The Liberal Government came to an end in June, 1885. The "Home Rule split" was now nigh at hand, and not even Campbell-Bannerman's closest friends could have predicted the side which he would take. On the one hand, there was his congenital dislike of rant and gush, of mock-heroics and mock-pathetics; there was his strong sense for firm government, and there was his recent experience of Irish disaffection. These things might have tended to make him a Unionist, and he had none of those personal idolatries which carried men over because Mr. Gladstone, or Lord Spencer, or Mr. Morley had made the transition. On the other hand, there was his profound conviction—which is indeed the very root of Whiggery—that each nation has the right to choose its own rulers, and that no government is legitimate unless it rests on the consent of the governed.

This conviction prevailed over all doubts and difficulties, and before long it became known that Campbell-Bannerman had, in his own phrase, "found salvation." There were those who were scandalized when they heard the language of Revivalism thus applied, but it exactly hit the truth as regards a great many of the converts to Home Rule. In a very few cases—e.g., in Gladstone's own—there had peen a gradual approximation to the idea of Irish autonomy, and the crisis of December, 1885, gave the opportunity of avowing convictions which had long been forming.
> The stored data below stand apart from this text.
Crystal	Method	Remark	Predicted Tauc band gap [eV]
amorphous Si54Y22Mg13Al11 oxynitride with 20% N	ML-r2SCAN with HSE06's shift	a learned potential made the glass; this method failed a lab check	5.25
amorphous SiAlBOxNy (Si:Al:B = 76:13:11, O:N = 49:51)	ML-r2SCAN with HSE06's shift	a learned potential made the glass; this method failed a lab check	5.11
amorphous Si17Se56S27	ML-r2SCAN with HSE06's shift	a learned potential made the glass; this method failed a lab check	1.84
amorphous Al₀.₂₂Zn₀.₁₂Se₀.₆₆	ML-r2SCAN with HSE06's shift	a learned potential made the glass; this method failed a lab check	1.86
amorphous In₀.₂₁Ge₀.₃₂Te₀.₄₇	ML-r2SCAN with HSE06's shift	a learned potential made the glass; this method failed a lab check	0.35
amorphous Ti35Si29W23Al13 oxide	ML-r2SCAN with HSE06's shift	a learned potential made the glass; this method failed a lab check	4.26
amorphous Bi₀.₅₅Ti₀.₃Hf₀.₁₅O₁.₇₂₅	ML-r2SCAN with HSE06's shift	a learned potential made the glass; this method failed a lab check	3.58
amorphous Y₀.₆₈Si₀.₁₉Al₀.₁₃O₁.₅₉₅	ML-r2SCAN with HSE06's shift	a learned potential made the glass; this method failed a lab check	5.73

But in the great majority of cases the conversion was instantaneous. Men, perplexed by the chronic darkness of the Irish situation, suddenly saw, or thought they saw, a light from heaven, and were converted as suddenly as St. Paul himself. I remember asking the late Lord Ripon the reason which had governed his decision. He answered: "I always have been for the most advanced thing in the Liberal programme, and Home Rule is the most advanced thing just now, so I'm for it." I should not wonder if a similar sentiment had some influence in the decision, arrived at by Campbell-Bannerman, who, when Gladstone formed his Home Rule Cabinet in 1886, entered it as Secretary of State for War. He went out with his chief in the following August, and in the incessant clamour for and against Home Rule which occupied the next six years he took a very moderate part.

When Gladstone formed his last Administration, Campbell-Bannerman returned to the War Office, and it was on a hostile vote concerning his Department that the Government was defeated in June, 1895. He resented this defeat more keenly than I should have expected from the habitual composure of his character; but it was no doubt the more provoking because in the previous spring he had wished to succeed Lord Peel as Speaker. He told me that the Speakership was the one post in public life which he should have most enjoyed, and which would best have suited his capacities. But his colleagues declared that he could not be spared from the Cabinet, and, true to his fine habit of self-effacement, he ceased to press his claim.